__TASK PROMPT__
Below are the records. Retype exactly the lines between the lines holding "Cu -1.402 -4.623 -5.895" and "Sn -0.193 -4.661 -8.37", inclusive.

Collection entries
Relaxed structures: Ag9Cu3Sn4

One point defect at a time was put into Ag9Cu3Sn4: Ag vacancy (site 2 of 9); H interstitial. The perfect cell has 32 atoms. Its lattice was held, and the atoms relaxed.

Ag9Cu3Sn4 (Pm), relaxed in r2SCAN:
{"group": "Pm", "cell": {"a": 5.985, "b": 4.659, "c": 10.157, "beta": 90.47}, "sites": [["Ag", "1a", 0.0034, 0, 0.84], ["Ag", "1a", 0.2354, 0, 0.5698], ["Ag", "1a", 0.7466, 0, 0.5763], ["Ag", "1a", 0.7651, 0, 0.0915], ["Ag", "1b", 0.249, 0.5, 0.927], ["Ag", "1b", 0.4918, 0.5, 0.6546], ["Ag", "1b", 0.5035, 0.5, 0.1639], ["Ag", "1b", 0.7511, 0.5, 0.9177], ["Ag", "1b", 0.7577, 0.5, 0.4107], ["Cu", "1a", 0.0188, 0, 0.3288], ["Cu", "1a", 0.2465, 0, 0.0878], ["Cu", "1b", 0.2341, 0.5, 0.4168], ["Sn", "1a", 0.4796, 0, 0.3337], ["Sn", "1a", 0.4947, 0, 0.8432], ["Sn", "1b", 0.001, 0.5, 0.6623], ["Sn", "1b", 0.0216, 0.5, 0.1761]]}

Ag9Cu3Sn4 (Pm), relaxed in PBEsol:
{"group": "Pm", "cell": {"a": 5.897, "b": 4.623, "c": 10.065, "beta": 90.68}, "sites": [["Ag", "1a", 0.25, 0, 0.9264], ["Ag", "1a", 0.4939, 0, 0.6553], ["Ag", "1a", 0.5031, 0, 0.1638], ["Ag", "1a", 0.7509, 0, 0.9184], ["Ag", "1a", 0.7565, 0, 0.4111], ["Ag", "1b", 0.0031, 0.5, 0.84], ["Ag", "1b", 0.2383, 0.5, 0.5702], ["Ag", "1b", 0.748, 0.5, 0.5763], ["Ag", "1b", 0.7646, 0.5, 0.091], ["Cu", "1a", 0.2382, 0, 0.4173], ["Cu", "1b", 0.0091, 0.5, 0.3328], ["Cu", "1b", 0.247, 0.5, 0.086], ["Sn", "1a", 0.0017, 0, 0.6635], ["Sn", "1a", 0.0196, 0, 0.1759], ["Sn", "1b", 0.4801, 0.5, 0.3322], ["Sn", "1b", 0.4958, 0.5, 0.8397]]}

Ag9Cu3Sn4 (Pm), relaxed in r2SCAN+D3(BJ)-ATM:
{"group": "Pm", "cell": {"a": 5.952, "b": 4.64, "c": 10.109, "beta": 90.49}, "sites": [["Ag", "1a", 0.2491, 0, 0.9266], ["Ag", "1a", 0.4924, 0, 0.6552], ["Ag", "1a", 0.5032, 0, 0.1639], ["Ag", "1a", 0.7512, 0, 0.9177], ["Ag", "1a", 0.7575, 0, 0.4107], ["Ag", "1b", 0.0032, 0.5, 0.8397], ["Ag", "1b", 0.2362, 0.5, 0.5701], ["Ag", "1b", 0.7468, 0.5, 0.5765], ["Ag", "1b", 0.7647, 0.5, 0.0915], ["Cu", "1a", 0.2359, 0, 0.4167], ["Cu", "1b", 0.0162, 0.5, 0.3295], ["Cu", "1b", 0.2467, 0.5, 0.0875], ["Sn", "1a", 0.0014, 0, 0.6623], ["Sn", "1a", 0.0212, 0, 0.176], ["Sn", "1b", 0.4795, 0.5, 0.3335], ["Sn", "1b", 0.4948, 0.5, 0.8426]]}

A neutral Ag vacancy (site 2 of 9) in Ag9Cu3Sn4 (Pm), 32-atom cell, relaxed in r2SCAN:
31
Lattice="5.9854 -4.6594 0.0244 -5.9854 -4.6594 -0.0244 -0.0426 -4.6594 -10.1569" pbc="T T T"
Cu -1.517 -11.646 -9.255
Cu -1.517 -6.992 -9.255
Ag 1.355 -11.621 -9.212
Ag 1.355 -7.016 -9.212
Ag -3.019 -9.319 -8.468
Ag 2.948 -9.319 -8.499
Sn -0.155 -4.659 -8.404
Sn -0.11 -9.319 -8.14
Cu -0.206 -11.704 -6.829
Sn -2.966 -6.91 -6.768
Cu -0.206 -6.934 -6.829
Sn 3.02 -7.068 -6.743
Ag 1.424 -4.659 -5.974
Cu -1.574 -9.319 -5.919
Cu -1.392 -4.659 -5.946
Ag -4.506 -6.959 -4.382
Ag -1.445 -6.988 -4.381
Ag 1.479 -7.019 -4.358
Ag 4.541 -6.99 -4.356
Sn 0.013 -9.319 -3.552
Ag -2.991 -4.659 -3.591
Ag 3.014 -4.659 -3.475
Sn -0.04 -4.659 -3.418
Sn -2.927 -6.955 -1.599
Ag 0.01 -6.999 -1.645
Sn 3.059 -7.023 -1.574
Ag 0.01 -2.32 -1.645
Ag 1.532 -4.659 -0.858
Ag -4.463 -4.659 -0.849
Ag 4.53 -4.659 -0.785
Ag -1.375 -4.659 -0.622

A neutral Ag vacancy (site 2 of 9) in Ag9Cu3Sn4 (Pm), 32-atom cell, relaxed in PBEsol:
31
Lattice="5.8971 -4.6233 0.0349 -5.8971 -4.6233 -0.0349 -0.0602 -4.6233 -10.0653" pbc="T T T"
Cu -1.506 -11.554 -9.185
Cu -1.506 -6.939 -9.185
Ag 1.328 -11.537 -9.137
Ag 1.328 -6.957 -9.137
Ag -2.985 -9.247 -8.39
Ag 2.9 -9.247 -8.421
Sn -0.15 -4.623 -8.335
Sn -0.104 -9.247 -8.069
Cu -0.157 -11.611 -6.73
Sn 2.945 -7.021 -6.686
Cu -0.157 -6.882 -6.73
Sn -2.952 -6.849 -6.721
Cu -1.591 -9.247 -5.869
Cu -1.402 -4.623 -5.895
Ag 1.391 -4.623 -5.911
Ag 1.443 -6.962 -4.306
Ag -4.455 -6.908 -4.341
Ag -1.446 -6.934 -4.345
Ag 4.451 -6.935 -4.31
Ag -2.961 -4.623 -3.558
Sn 0.003 -9.247 -3.516
Sn -0.05 -4.623 -3.369
Ag 2.95 -4.623 -3.429
Sn 3.004 -6.964 -1.595
Sn -2.893 -6.906 -1.63
Ag 0.008 -6.945 -1.627
Ag 0.008 -2.301 -1.627
Ag -4.389 -4.623 -0.848
Ag 1.499 -4.623 -0.825
Ag 4.455 -4.623 -0.775
Ag -1.376 -4.623 -0.631

A neutral Ag vacancy (site 2 of 9) in Ag9Cu3Sn4 (Pm), 32-atom cell, relaxed in r2SCAN+D3(BJ)-ATM:
31
Lattice="5.9522 -4.6402 0.0252 -5.9522 -4.6402 -0.0252 -0.0439 -4.6402 -10.1086" pbc="T T T"
Cu -1.509 -11.597 -9.213
Ag 1.35 -11.578 -9.17
Cu -1.509 -6.964 -9.213
Ag 1.35 -6.983 -9.17
Ag 2.93 -9.28 -8.453
Ag -2.999 -9.28 -8.426
Sn -0.154 -4.64 -8.364
Sn -0.102 -9.28 -8.106
Cu -0.187 -11.648 -6.786
Cu -0.187 -6.913 -6.786
Sn 2.999 -7.041 -6.711
Sn -2.953 -6.88 -6.736
Cu -1.563 -9.28 -5.893
Cu -1.398 -4.64 -5.921
Ag 1.414 -4.64 -5.946
Ag -1.443 -6.959 -4.357
Ag -4.484 -6.928 -4.361
Ag 1.468 -6.992 -4.336
Ag 4.509 -6.961 -4.331
Ag -2.978 -4.64 -3.57
Sn 0.01 -9.28 -3.539
Ag 2.992 -4.64 -3.453
Sn -0.041 -4.64 -3.4
Ag 0.01 -6.971 -1.64
Sn 3.039 -6.992 -1.573
Sn -2.913 -6.929 -1.599
Ag 0.01 -2.31 -1.64
Ag -4.437 -4.64 -0.847
Ag 1.518 -4.64 -0.847
Ag 4.502 -4.64 -0.78
Ag -1.375 -4.64 -0.629

A neutral H interstitial in Ag9Cu3Sn4 (Pm), 32-atom cell, relaxed in r2SCAN:
33
Lattice="5.9854 -4.6594 0.0244 -5.9854 -4.6594 -0.0244 -0.0426 -4.6594 -10.1569" pbc="T T T"
Cu -1.565 -11.601 -9.261
Cu -1.571 -6.942 -9.317
Ag 1.349 -6.938 -9.272
Ag 1.328 -11.622 -9.179
Ag -3.045 -9.279 -8.488
Sn -0.168 -9.25 -8.464
Ag 2.887 -9.307 -8.502
Sn -0.193 -4.661 -8.37
Cu -0.312 -11.694 -6.906
Cu -0.125 -6.98 -6.816
Sn 2.923 -6.984 -6.796
Sn -2.895 -6.941 -6.774
Ag 1.435 -9.298 -5.966
Cu -1.508 -9.227 -5.983
Ag 1.427 -4.591 -5.972
Cu -1.46 -4.64 -5.931
H -0.43 -10.488 -5.788
Ag -1.418 -6.971 -4.371
Ag -4.474 -6.965 -4.261
Ag 1.485 -6.952 -4.282
Ag 4.472 -6.976 -4.339
Ag -2.985 -4.646 -3.508
Sn -0.044 -4.618 -3.461
Ag 3.034 -4.625 -3.485
Sn -0.022 -9.26 -3.353
Sn -2.981 -6.943 -1.592
Ag -0.051 -6.924 -1.586
Sn 2.969 -6.938 -1.589
Ag -0.062 -2.286 -1.649
Ag 1.464 -4.611 -0.86
Ag -4.523 -4.602 -0.815
Ag -1.547 -4.6 -0.787
Ag 4.469 -4.609 -0.71

A neutral H interstitial in Ag9Cu3Sn4 (Pm), 32-atom cell, relaxed in PBEsol:
33
Lattice="5.8971 -4.6233 0.0349 -5.8971 -4.6233 -0.0349 -0.0602 -4.6233 -10.0653" pbc="T T T"
Cu -1.577 -6.891 -9.254
Cu -1.536 -11.517 -9.176
Ag 1.314 -6.89 -9.181
Ag 1.304 -11.528 -9.115
Ag -3.021 -9.213 -8.424
Sn -0.181 -9.182 -8.377
Ag 2.835 -9.221 -8.417
Sn -0.194 -4.63 -8.3
Cu -0.186 -11.616 -6.78
Sn -2.887 -6.884 -6.746
Cu -0.106 -6.92 -6.715
Sn 2.914 -6.925 -6.734
Cu -1.546 -9.162 -5.919
Ag 1.389 -9.218 -5.919
Cu -1.473 -4.601 -5.879
Ag 1.393 -4.576 -5.915
H -0.373 -10.362 -5.699
Ag -4.439 -6.912 -4.255
Ag -1.444 -6.913 -4.332
Ag 1.434 -6.903 -4.254
Ag 4.4 -6.916 -4.291
Ag -2.969 -4.603 -3.488
Sn -0.059 -4.589 -3.411
Ag 2.957 -4.594 -3.445
Sn -0.042 -9.184 -3.313
Sn -2.953 -6.891 -1.627
Ag -0.057 -6.873 -1.569
Sn 2.915 -6.89 -1.607
Ag -0.064 -2.27 -1.63
Ag -4.459 -4.573 -0.816
Ag -1.531 -4.572 -0.786
Ag 1.441 -4.577 -0.839
Ag 4.389 -4.573 -0.704

A neutral H interstitial in Ag9Cu3Sn4 (Pm), 32-atom cell, relaxed in r2SCAN+D3(BJ)-ATM:
33
Lattice="5.9522 -4.6402 0.0252 -5.9522 -4.6402 -0.0252 -0.0439 -4.6402 -10.1086" pbc="T T T"
Cu -1.564 -6.915 -9.273
Cu -1.552 -11.555 -9.213
Ag 1.343 -6.911 -9.224
Ag 1.324 -11.572 -9.14
Ag 2.874 -9.265 -8.459
Ag -3.029 -9.243 -8.449
Sn -0.168 -9.213 -8.423
Sn -0.19 -4.642 -8.333
Cu -0.272 -11.648 -6.856
Sn 2.922 -6.953 -6.76
Cu -0.118 -6.949 -6.778
Sn -2.886 -6.913 -6.748
Cu -1.515 -9.194 -5.953
Ag 1.424 -9.256 -5.942
Cu -1.464 -4.617 -5.904
Ag 1.415 -4.578 -5.945
H -0.409 -10.429 -5.758
Ag -1.423 -6.941 -4.349
Ag 1.468 -6.924 -4.264
Ag 4.445 -6.946 -4.311
Ag -4.459 -6.936 -4.249
Ag -2.978 -4.626 -3.489
Ag 3.008 -4.607 -3.464
Sn -0.049 -4.601 -3.443
Sn -0.028 -9.222 -3.337
Sn -2.967 -6.916 -1.593
Ag -0.052 -6.897 -1.582
Sn 2.951 -6.912 -1.586
Ag -0.061 -2.278 -1.642
Ag 1.456 -4.593 -0.855
Ag -4.499 -4.585 -0.814
Ag -1.539 -4.584 -0.786
Ag 4.442 -4.591 -0.71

__RESULT OF THIS TASK__
Cu -1.402 -4.623 -5.895
Ag 1.391 -4.623 -5.911
Ag 1.443 -6.962 -4.306
Ag -4.455 -6.908 -4.341
Ag -1.446 -6.934 -4.345
Ag 4.451 -6.935 -4.31
Ag -2.961 -4.623 -3.558
Sn 0.003 -9.247 -3.516
Sn -0.05 -4.623 -3.369
Ag 2.95 -4.623 -3.429
Sn 3.004 -6.964 -1.595
Sn -2.893 -6.906 -1.63
Ag 0.008 -6.945 -1.627
Ag 0.008 -2.301 -1.627
Ag -4.389 -4.623 -0.848
Ag 1.499 -4.623 -0.825
Ag 4.455 -4.623 -0.775
Ag -1.376 -4.623 -0.631

A neutral Ag vacancy (site 2 of 9) in Ag9Cu3Sn4 (Pm), 32-atom cell, relaxed in r2SCAN+D3(BJ)-ATM:
31
Lattice="5.9522 -4.6402 0.0252 -5.9522 -4.6402 -0.0252 -0.0439 -4.6402 -10.1086" pbc="T T T"
Cu -1.509 -11.597 -9.213
Ag 1.35 -11.578 -9.17
Cu -1.509 -6.964 -9.213
Ag 1.35 -6.983 -9.17
Ag 2.93 -9.28 -8.453
Ag -2.999 -9.28 -8.426
Sn -0.154 -4.64 -8.364
Sn -0.102 -9.28 -8.106
Cu -0.187 -11.648 -6.786
Cu -0.187 -6.913 -6.786
Sn 2.999 -7.041 -6.711
Sn -2.953 -6.88 -6.736
Cu -1.563 -9.28 -5.893
Cu -1.398 -4.64 -5.921
Ag 1.414 -4.64 -5.946
Ag -1.443 -6.959 -4.357
Ag -4.484 -6.928 -4.361
Ag 1.468 -6.992 -4.336
Ag 4.509 -6.961 -4.331
Ag -2.978 -4.64 -3.57
Sn 0.01 -9.28 -3.539
Ag 2.992 -4.64 -3.453
Sn -0.041 -4.64 -3.4
Ag 0.01 -6.971 -1.64
Sn 3.039 -6.992 -1.573
Sn -2.913 -6.929 -1.599
Ag 0.01 -2.31 -1.64
Ag -4.437 -4.64 -0.847
Ag 1.518 -4.64 -0.847
Ag 4.502 -4.64 -0.78
Ag -1.375 -4.64 -0.629

A neutral H interstitial in Ag9Cu3Sn4 (Pm), 32-atom cell, relaxed in r2SCAN:
33
Lattice="5.9854 -4.6594 0.0244 -5.9854 -4.6594 -0.0244 -0.0426 -4.6594 -10.1569" pbc="T T T"
Cu -1.565 -11.601 -9.261
Cu -1.571 -6.942 -9.317
Ag 1.349 -6.938 -9.272
Ag 1.328 -11.622 -9.179
Ag -3.045 -9.279 -8.488
Sn -0.168 -9.25 -8.464
Ag 2.887 -9.307 -8.502
Sn -0.193 -4.661 -8.37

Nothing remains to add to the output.